My first step was to consider and plan for was how to manage the work. We had eight concurrent teams working on different pattern areas and different timelines, each moving at a very fast pace. And one of the key requirements was that accessibility was integrated meaningfully across all of them.
When drafting my approach, my first instinct was to triage: identify the highest-risk patterns and focus there. But I quickly realised this would mean accepting that some patterns would be built without accessibility considerations, which would mean the design system would have exclusion baked into its foundations — the opposite of what I wanted.
After a bit of back and forth with my manager at the time, we ended up building a scalable engagement model that defined how collaboration would work across all eight teams from the start. This model specified how much time I could dedicate to each team, what accessibility integration would look like at each phase of their process, and how decisions would be made when accessibility requirements created tension with other constraints. It would work for us as a governance framework — a way to make the collaboration sustainable and consistent without requiring more resources than already exist.


What the work actually involved
From August 2024 to March 2025, I met with each virtual team for 30-minute to 1-hour co-design working sessions every week.
The work varied significantly across patterns. Some patterns raised straightforward questions about colour contrast, focus states, and touch target sizes. Others raised harder questions about how assistive technology users perceive and navigate complex interactions, which required us to think carefully about DOM structure, focus management, and the way screen readers announce dynamic content changes.
My work followed the same path as the designers: discovery, design, delivery, documentation.
Discovery
The discovery phase involved finding similar patterns on other websites and testing them. I would do a first test myself, and if there was something that didn't feel well defined, I'd take it to user testing (via Fable). Testing existing patterns from other websites was a great way for us to start defining what works and what doesn't.

Design and delivery
From this stage on, I moved into my consulting role, attending the meetings to support with any questions and doing additional user testing as needed. The teams started building coded prototypes that I could take to testing, and we would tweak the flows and components from there.
Much of my role in those sessions was a sort of translation — making the experience of navigating with a screen reader or keyboard legible to designers who didn't have experience thinking about it before.
Documentation
Upon completing the collaborative design phase, the refined patterns were handed to the Design Systems team for final technical refinement, documentation, and formal endorsement by design leadership.
The last step was developing comprehensive, design-focused accessibility guidance for each pattern.

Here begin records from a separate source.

First-principles data

| formula | system | theory | remark | result |
|---|---|---|---|---|
| InGaZnO4 (R3m) doped with titanium to 7.7×10²⁰ atoms/cm³ (6.25% of the zinc sites) | layered Ga/Zn ordering, periodically repeated neutral impurities, r2SCAN lattice of the pure host crystal, spin-orbit coupling not included | TASK on r²SCAN geometries | the same calculation in HSE06 missed its lab check | m*_opt ∥ c (undoped host, rigid bands, same n) 0.655 m₀; free-carrier optical mass for light polarized perpendicular to c (rigid-band host, equal electron concentration) 0.456 m₀ |
| GaN:O (P6_3mc, N_O = 9.2×10²⁰ cm⁻³, substitutional on 2.08% of the N sublattice) | periodic charge-neutral doping, pristine r2SCAN lattice constants, SOC not included | TASK on r²SCAN geometries | the same calculation in HSE06 missed its lab check | m*_opt ∥ c (undoped host, rigid bands, same n) 0.374 m₀; free-carrier optical mass for light polarized perpendicular to c (rigid-band host, equal electron concentration) 0.425 m₀ |
| Si3Ge (P-4m2) with In on 6.25% of the Ge sites (7.5×10²⁰ cm⁻³) | ordered alloy, periodic array of neutral dopants, at the undoped r2SCAN lattice, no spin-orbit coupling | LAK on r²SCAN geometries | the same calculation in HSE06 missed its lab check | c-axis optical effective mass of the pure host with the Fermi level rigidly shifted to give the same hole density 0.359 m₀; optical mass m*_opt normal to c (undoped host, rigid bands, same hole concentration) 0.358 m₀ |
| rhombohedral InGaZnO4 (R3m) with Si substituting for 25% of the Zn (3.1×10²¹ dopants per cm³) | layered Ga/Zn ordering, periodically repeated neutral impurities, r2SCAN lattice of the pure host crystal, spin-orbit coupling not included | TASK on r²SCAN geometries | the same calculation in HSE06 missed its lab check | m*_opt ∥ c (undoped host, rigid bands, same n) 1.10 m₀; free-carrier optical mass for light polarized perpendicular to c (rigid-band host, equal electron concentration) 0.684 m₀ |
| SnO2 (P42/mnm) with Ta on 2.08% of the Sn sites (5.7×10²⁰ cm⁻³) | periodic array of neutral dopants, at the undoped r2SCAN lattice, no spin-orbit coupling | r²SCAN | the same calculation in HSE06 missed its lab check | m*_opt ∥ c (undoped host, rigid bands, same n) 0.303 m₀; free-carrier optical mass for light polarized perpendicular to c (rigid-band host, equal electron concentration) 0.369 m₀ |
| heavily oxygen-doped GaN (P63mc, 6.25% of the nitrogen replaced, 2.7×10²¹ dopant atoms/cm³) | periodic charge-neutral doping, pristine r2SCAN lattice constants, SOC not included | TASK on r²SCAN geometries | the same calculation in HSE06 missed its lab check | m*_opt ∥ c (undoped host, rigid bands, same n) 0.557 m₀; free-carrier optical mass for light polarized perpendicular to c (rigid-band host, equal electron concentration) 0.629 m₀ |
| heavily zirconium-doped ZnO (P63mc, 2.78% of the zinc replaced, 1.2×10²¹ dopant atoms/cm³) | periodic charge-neutral doping, pristine r2SCAN lattice constants, SOC not included | r²SCAN | the same calculation in HSE06 missed its lab check | m*_opt ∥ c (undoped host, rigid bands, same n) 0.551 m₀; free-carrier optical mass for light polarized perpendicular to c (rigid-band host, equal electron concentration) 0.573 m₀ |
| heavily beryllium-doped GaN (P63mc, 2.78% of the gallium replaced, 1.2×10²¹ dopant atoms/cm³) | periodic charge-neutral doping, pristine r2SCAN lattice constants, SOC not included | TASK on r²SCAN geometries | the same calculation in HSE06 missed its lab check | c-axis optical effective mass of the pure host with the Fermi level rigidly shifted to give the same hole density 1.40 m₀; optical mass m*_opt normal to c (undoped host, rigid bands, same hole concentration) 1.39 m₀ |
| 2H-MoSe2 (P63/mmc) with a substitutional Cl_Se density of 6.7×10²⁰ cm⁻³ (2.08% of the Se sublattice) | layered bulk, neutral dopants in a periodic supercell, undoped r2SCAN+rVV10 lattice parameters, without SOC | r²SCAN on r²SCAN+rVV10 geometries | the same calculation in HSE06 missed its lab check | m*_opt ∥ c (undoped host, rigid bands, same n) 0.611 m₀; free-carrier optical mass for light polarized perpendicular to c (rigid-band host, equal electron concentration) 0.715 m₀ |
| rhombohedral InGaZnO4 (R3m) with Zr substituting for 11.1% of the Ga (1.4×10²¹ dopants per cm³) | layered Ga/Zn ordering, periodically repeated neutral impurities, r2SCAN lattice of the pure host crystal, spin-orbit coupling not included | TASK on r²SCAN geometries | the same calculation in HSE06 missed its lab check | m*_opt ∥ c (undoped host, rigid bands, same n) 0.557 m₀; free-carrier optical mass for light polarized perpendicular to c (rigid-band host, equal electron concentration) 0.444 m₀ |
| SnO2 (P42/mnm) with W on 2.08% of the Sn sites (5.7×10²⁰ cm⁻³) | periodic array of neutral dopants, at the undoped r2SCAN lattice, no spin-orbit coupling | LAK on r²SCAN geometries | the same calculation in HSE06 missed its lab check | m*_opt ∥ c (undoped host, rigid bands, same n) 0.309 m₀; free-carrier optical mass for light polarized perpendicular to c (rigid-band host, equal electron concentration) 0.376 m₀ |
| ZnO:In (P6_3mc, N_In = 5.9×10²⁰ cm⁻³, substitutional on 1.39% of the Zn sublattice) | periodic charge-neutral doping, pristine r2SCAN lattice constants, SOC not included | LAK on r²SCAN geometries | the same calculation in HSE06 missed its lab check | m*_opt ∥ c (undoped host, rigid bands, same n) 0.389 m₀; free-carrier optical mass for light polarized perpendicular to c (rigid-band host, equal electron concentration) 0.403 m₀ |
| 2H-WS2 (P63/mmc) with V on 2% of the W sites (3.7×10²⁰ cm⁻³) | bulk layered crystal, periodic array of neutral dopants, at the undoped r2SCAN+rVV10 lattice, no spin-orbit coupling | r²SCAN on r²SCAN+rVV10 geometries | the same calculation in HSE06 missed its lab check | c-axis optical effective mass of the pure host with the Fermi level rigidly shifted to give the same hole density 0.788 m₀; optical mass m*_opt normal to c (undoped host, rigid bands, same hole concentration) 0.679 m₀ |
| Si3Ge:B (P-4m2, [B] = 2.5×10²⁰ cm⁻³, 0.694% of Si sites) | ordered alloy, periodic array of neutral dopants, site beside 4 Si, at the undoped r2SCAN lattice, site symmetry -42m, no spin-orbit coupling | TASK on r²SCAN geometries | the same calculation in HSE06 missed its lab check; another form is close in energy, and other methods may prefer it | c-axis optical effective mass of the pure host with the Fermi level rigidly shifted to give the same hole density 0.284 m₀; optical mass m*_opt normal to c (undoped host, rigid bands, same hole concentration) 0.287 m₀ |
| Si3Ge:Bi (P-4m2, [Bi] = 7.5×10²⁰ cm⁻³, 2.08% of Si sites) | ordered alloy, periodic array of neutral dopants, site beside 2 Si and 2 Ge, at the undoped r2SCAN lattice, site symmetry mm2, no spin-orbit coupling | TASK on r²SCAN geometries | the same calculation in HSE06 missed its lab check; another form is close in energy, and other methods may prefer it | m*_opt ∥ c (undoped host, rigid bands, same n) 0.404 m₀; free-carrier optical mass for light polarized perpendicular to c (rigid-band host, equal electron concentration) 0.450 m₀ |
| 2H-WS2 (P63/mmc) with Ta on 3.12% of the W sites (5.7×10²⁰ cm⁻³) | bulk layered crystal, periodic array of neutral dopants, at the undoped r2SCAN+rVV10 lattice, no spin-orbit coupling | TASK on r²SCAN+rVV10 geometries | the same calculation in HSE06 missed its lab check | c-axis optical effective mass of the pure host with the Fermi level rigidly shifted to give the same hole density 0.914 m₀; optical mass m*_opt normal to c (undoped host, rigid bands, same hole concentration) 0.675 m₀ |
| Al-doped 4H-SiC (P6₃mc, 1.3×10²¹ cm⁻³, 2.78% of Si sites substituted) | periodic neutral impurity centers of 3m symmetry, hexagonal site with a first shell of 4 C, pristine r2SCAN lattice vectors, non-SOC calculation | HSE06 on r²SCAN geometries | this method missed its lab check; another form is close in energy, and other methods may prefer it | c-axis optical effective mass of the pure host with the Fermi level rigidly shifted to give the same hole density 0.937 m₀; optical mass m*_opt normal to c (undoped host, rigid bands, same hole concentration) 1.08 m₀ |
| GaN (P63mc) with Si on 6.25% of the Ga sites (2.7×10²¹ cm⁻³) | periodic array of neutral dopants, at the undoped r2SCAN lattice, no spin-orbit coupling | r²SCAN | the same calculation in HSE06 missed its lab check | m*_opt ∥ c (undoped host, rigid bands, same n) 0.593 m₀; free-carrier optical mass for light polarized perpendicular to c (rigid-band host, equal electron concentration) 0.663 m₀ |
| B-doped 4H-SiC (P6₃mc, 3.0×10²¹ cm⁻³, 6.25% of Si sites substituted) | periodic neutral impurity centers of 3m symmetry, hexagonal site with a first shell of 4 C, pristine r2SCAN lattice vectors, non-SOC calculation | LAK on r²SCAN geometries | the same calculation in HSE06 missed its lab check; another form is close in energy, and other methods may prefer it | c-axis optical effective mass of the pure host with the Fermi level rigidly shifted to give the same hole density 1.07 m₀; optical mass m*_opt normal to c (undoped host, rigid bands, same hole concentration) 1.15 m₀ |
| heavily lutetium-doped ZnO (P63mc, 2.78% of the zinc replaced, 1.2×10²¹ dopant atoms/cm³) | periodic charge-neutral doping, pristine r2SCAN lattice constants, SOC not included | r²SCAN | the same calculation in HSE06 missed its lab check | m*_opt ∥ c (undoped host, rigid bands, same n) 0.457 m₀; free-carrier optical mass for light polarized perpendicular to c (rigid-band host, equal electron concentration) 0.477 m₀ |
| Si3Ge:Bi (P-4m2, [Bi] = 2.5×10²⁰ cm⁻³, 2.08% of Ge sites) | ordered alloy supercell, periodic charge-neutral doping, pristine r2SCAN lattice constants, SOC not included | TASK on r²SCAN geometries | the same calculation in HSE06 missed its lab check | m*_opt ∥ c (undoped host, rigid bands, same n) 0.321 m₀; free-carrier optical mass for light polarized perpendicular to c (rigid-band host, equal electron concentration) 0.557 m₀ |
| InGaZnO4 (R3m) doped with hydrogen to 7.7×10²⁰ atoms/cm³ (1.56% of the oxygen sites) | crystal with Ga and Zn in separate layers, periodic array of neutral dopants, site beside 1 Ga and 3 Zn, at the undoped r2SCAN lattice, no spin-orbit coupling | LAK on r²SCAN geometries | the same calculation in HSE06 missed its lab check | m*_opt ∥ c (undoped host, rigid bands, same n) 0.400 m₀; free-carrier optical mass for light polarized perpendicular to c (rigid-band host, equal electron concentration) 0.391 m₀ |
| rhombohedral InGaZnO4 (R3m) with Zr substituting for 25% of the In (3.1×10²¹ dopants per cm³) | layered Ga/Zn ordering, periodically repeated neutral impurities, r2SCAN lattice of the pure host crystal, spin-orbit coupling not included | HSE06 on r²SCAN geometries | this method missed its lab check | m*_opt ∥ c (undoped host, rigid bands, same n) 1.05 m₀; free-carrier optical mass for light polarized perpendicular to c (rigid-band host, equal electron concentration) 0.532 m₀ |
| Si3Ge:B (P-4m2, [B] = 3.8×10²⁰ cm⁻³, 3.12% of Ge sites) | ordered alloy supercell, periodic charge-neutral doping, pristine r2SCAN lattice constants, SOC not included | HSE06 on r²SCAN geometries | this method missed its lab check | c-axis optical effective mass of the pure host with the Fermi level rigidly shifted to give the same hole density 0.329 m₀; optical mass m*_opt normal to c (undoped host, rigid bands, same hole concentration) 0.333 m₀ |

I met with 8 designers of different seniority levels to understand where the documentation should live. I had three main options: contextual to the element of the pattern, at a pattern level, and outside of Figma, in a documentation space.
The majority preferred it contextual, as that would mean they would have everything they needed right there. So this is what we did: we embedded the guidance directly in the Figma libraries alongside the visual components so that accessibility guidance and design components were inseparable from the moment a designer picked them up.

Outcome
Every team using the XUI now starts from a higher baseline of accessibility and consistency, rather than reinventing solutions. We have no new accessibility issues being introduced and a structured remediation path for existing XUI components instead of scattered fixes.